Wide Column Stores (Cassandra)
What is a Wide Column Store?
A distributed database designed for write-heavy, high-availability workloads with simple query patterns. The canonical example is Apache Cassandra.
Key characteristics:
- Columns vary from row to row — no NULLs for missing columns, rows only store what they have
- Schema-flexible — different rows in the same table can have different columns
- Distributed by design — data spread across a cluster via consistent hashing
- Tunable consistency — choose between speed and correctness per query
Why Not Just Use Postgres?
At massive write scale, relational databases hit a wall:
| Postgres (OLTP) | Cassandra |
|---|---|
| Single primary for writes | Any node accepts writes |
| Locks for consistency | No locks — append-only (LSM-based) |
| Foreign key checks on INSERT | No referential integrity checks |
| ACID transactions | Eventual consistency (tunable) |
| Vertical scaling | Horizontal scaling — add nodes |
Postgres bottleneck: Every write must acquire locks, check constraints, update indexes, write WAL — all on one machine. At millions of writes/sec, the single primary falls over.
Cassandra's tradeoff: Give up JOINs, aggregations, and referential integrity → get blazing fast distributed writes and high availability.
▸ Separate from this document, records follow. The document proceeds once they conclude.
Relaxed surfaces of IrMg2O4 (Imma)

Miller indices refer to the conventional cell with roughly a = 6.0 Å, b = 6.1 Å, c = 8.5 Å. A slab's termination, or an adsorbate's site, needn't be the most stable one. Unless it was free, the lattice is the bulk crystal's, which may come from another functional.

A (110) slab (8 Ir, 16 Mg and 32 O atoms, net moment 2.1 μB), relaxed in r2SCAN with the first 28 atoms held:
56
Lattice="6.0193 0 0 0.1804 6.0165 0 0 0 30.4283" pbc="T T F"
Mg 5.614 1.232 11.421
O 4.177 4.045 12.358
O 1.384 4.127 12.42
Ir 2.699 2.619 12.486
Mg 2.788 5.627 12.487
O 4.014 1.111 12.553
O 1.22 1.192 12.618
Mg 5.804 4.004 13.552
O 2.552 2.485 14.486
Ir 1.081 1.05 14.618
Mg 4.091 1.05 14.617
O 2.73 5.707 14.551
O 5.633 2.409 14.685
O 5.811 5.631 14.746
Mg 2.56 4.111 15.683
O 0.943 0.907 16.62
O 4.169 0.989 16.681
Mg 5.574 2.489 16.749
Ir 5.665 5.498 16.747
O 0.96 3.99 16.814
O 4.186 4.071 16.879
Mg 2.57 0.866 17.813
O 5.518 5.364 18.748
O 5.515 2.568 18.813
Mg 1.038 3.929 18.878
Ir 4.047 3.928 18.88
O 2.58 5.288 18.946
O 2.577 2.493 19.007
O 1.292 0.956 8.064
O 4.396 1.14 8.081
Mg 2.756 5.2 8.075
O 1.184 4.112 8.204
Ir 5.933 5.713 8.214
Mg 5.853 2.581 8.277
O 4.47 4.256 8.253
Mg 2.829 1.381 9.286
O 2.807 5.583 10.184
O 5.773 5.559 10.166
O 5.807 2.755 10.269
Ir 4.327 4.179 10.324
Mg 1.259 4.144 10.375
O 2.835 2.829 10.504
Mg 5.289 0.978 19.921
O 3.908 3.76 20.896
O 1.098 3.88 20.95
Ir 2.406 2.362 21.021
Mg 2.537 5.321 21.008
O 3.71 0.823 21.051
O 0.95 0.943 21.116
Mg 5.55 3.801 22.184
Ir 0.734 0.734 23.04
O 2.25 2.13 22.955
Mg 3.837 0.811 23.073
O 2.362 5.573 23.106
O 5.409 2.086 23.165
O 5.493 5.473 23.223

A (211) slab (20 Ir, 40 Mg and 80 O atoms), relaxed in r2SCAN with the first 50 atoms held:
140
Lattice="10.5938 0 0 -3.7041 11.373 0 0 0 27.0919" pbc="T T F"
Mg 3.477 4.249 11.221
Mg 1.625 9.936 11.221
Mg 2.584 0.787 11.504
Ir 7.883 0.787 11.504
Mg 6.956 3.63 11.504
Mg 0.732 6.474 11.504
Ir 6.03 6.473 11.504
Mg 5.104 9.316 11.504
Mg -0.159 3.013 11.788
Mg -2.011 8.7 11.788
O 7.731 5.525 12.009
O 5.879 11.212 12.009
O 8.572 2.538 12.186
O 2.426 5.552 12.247
O 6.72 8.224 12.186
O 0.574 11.238 12.247
O 3.473 2.533 12.284
O 1.621 8.22 12.284
Ir 5.169 1.575 12.785
Ir 3.317 7.261 12.785
O 6.864 0.617 13.286
O 6.06 3.284 13.323
O 5.012 6.303 13.286
O 4.208 8.971 13.323
O 1.768 0.611 13.383
O -0.084 6.297 13.383
O 0.759 3.309 13.561
O -1.093 8.995 13.561
Mg 10.499 0.137 13.782
Mg 8.647 5.824 13.782
Ir 2.458 2.361 14.066
Mg 7.754 2.362 14.066
Mg 1.532 5.204 14.066
Ir 0.606 8.048 14.066
Mg 5.902 8.048 14.066
Mg -0.32 10.891 14.066
Mg 5.011 4.588 14.35
Mg 3.159 10.274 14.35
O 4.159 1.413 14.571
O 2.307 7.1 14.571
O 3.148 4.112 14.748
O 1.296 9.799 14.748
O 9.447 1.44 14.808
O 8.643 4.108 14.845
O 7.595 7.126 14.808
O 6.791 9.794 14.845
Ir -0.255 3.149 15.347
Ir -2.108 8.836 15.347
O 1.439 2.191 15.847
O -0.413 7.878 15.847
O 1.912 4.939 7.319
O 0.06 10.626 7.319
O 6.59 0.489 8.018
Ir 3.622 4.707 7.98
O 4.738 6.176 8.018
Ir 1.77 10.394 7.98
O 5.076 3.446 8.323
O 3.224 9.132 8.323
O 0.173 3.077 8.361
O -1.679 8.763 8.361
O 0.996 0.101 8.549
O -0.856 5.788 8.549
Mg 8.991 2.699 8.891
Ir 0.833 4.808 8.944
Mg 7.139 8.386 8.891
Ir -1.019 10.495 8.944
Mg 1.708 1.979 8.991
Mg 6.161 4.936 9.016
Mg -0.144 7.665 8.991
Mg 4.309 10.623 9.016
Mg 5.208 1.686 9.178
Mg 3.355 7.372 9.178
O 2.574 3.76 9.403
O 0.722 9.446 9.403
O 3.388 0.941 9.54
O 1.536 6.627 9.54
O 7.782 3.972 9.627
O 5.93 9.659 9.627
O 8.875 0.944 9.697
O 7.023 6.631 9.697
Ir -1.835 5.67 10.232
Ir -3.687 11.357 10.232
O 0.898 1.688 10.827
O -0.109 4.699 10.75
O -0.954 7.375 10.827
O -1.961 10.386 10.75
O 5.336 4.737 10.857
O 3.484 10.424 10.857
O 6.177 1.74 10.985
O 4.325 7.427 10.985
O 6.951 2.125 15.94
O 0.614 4.869 15.905
O 5.099 7.811 15.94
O -1.238 10.556 15.905
O 5.907 4.906 16.112
O 4.055 10.592 16.112
Mg 5.069 1.763 16.348
Mg 3.217 7.45 16.348
Ir 7.619 3.901 16.584
Mg 2.26 3.952 16.641
Mg 0.407 9.639 16.641
Ir 5.767 9.587 16.584
Mg 8.617 1.062 16.682
Mg 6.765 6.749 16.682
Mg 1.501 0.541 16.981
Mg -0.351 6.228 16.981
O 9.354 2.931 17.115
O 7.502 8.618 17.115
O 3.936 3.072 17.265
O 2.084 8.758 17.265
O 5.001 0.02 17.403
O 8.418 5.614 17.415
O 3.149 5.707 17.404
O 6.566 11.3 17.415
Ir 4.882 4.731 17.856
Ir 3.03 10.417 17.856
O 6.496 3.656 18.205
O 4.644 9.343 18.205
O 7.827 0.622 18.614
O 5.975 6.309 18.614
O 2.403 0.855 18.745
O 1.45 3.808 18.667
O 0.551 6.542 18.745
O -0.402 9.495 18.667
Mg -0.512 3.586 18.84
Mg -2.364 9.273 18.84
Mg 3.198 2.685 19.106
Mg 7.532 5.111 19.141
Mg 1.346 8.372 19.106
Mg 5.68 10.797 19.141
Ir 2.255 5.662 19.152
Ir 0.403 11.348 19.152
Mg 6.963 2.191 19.446
Mg 5.11 7.877 19.446
O 3.891 4.567 19.545
O 2.039 10.253 19.545
O 4.911 1.647 19.707
O 3.059 7.334 19.707
O 8.466 3.57 19.895
O 6.614 9.257 19.895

Flexible Schema — No Wasted NULLs
In Postgres, every row has every column (NULLs for missing ones):
| user_id | name | email | phone | twitter | github |
|---------|-------|-------------|-------|---------|--------|
| 1 | Alice | a@mail.com | NULL | NULL | NULL |
| 2 | Bob | NULL | 555.. | @bob | NULL |
In Cassandra, rows only store columns they actually have — no NULL, no placeholder:
Row "user-1": { name: "Alice", email: "a@mail.com" }
Row "user-2": { name: "Bob", phone: "555...", twitter: "@bob" }
Great for heterogeneous data like log entries, user preferences, IoT sensor readings.
Data Model: Partition Key + Clustering Key
The PRIMARY KEY controls everything
CREATE TABLE orders (
customer_id UUID,
order_date TIMESTAMP,
order_id UUID,
amount DECIMAL,
PRIMARY KEY (customer_id, order_date)
);
-- ^^^^^^^^^^^ ^^^^^^^^^^
-- partition clustering
-- key key
graph TD
PK["PRIMARY KEY (customer_id, order_date)"] --> Part["Partition Key: customer_id<br/>hash → which node owns this data"]
PK --> Clust["Clustering Key: order_date<br/>sort order within the partition"]
style Part fill:#1a3a4a,stroke:#44aaff
style Clust fill:#4a3a1a,stroke:#ffaa44
Partition key (customer_id):
- Hashed via consistent hashing → determines which node stores this data
- All rows with the same partition key live on the same node, same disk partition
- This is what makes queries fast — one network hop to the right node
Clustering key (order_date):
- Within a partition, rows are sorted on disk by the clustering key
- Range queries and ORDER BY are free — data is pre-sorted
PRIMARY KEY patterns
PRIMARY KEY (A) → partition=A, no clustering. One row per key (KV lookup).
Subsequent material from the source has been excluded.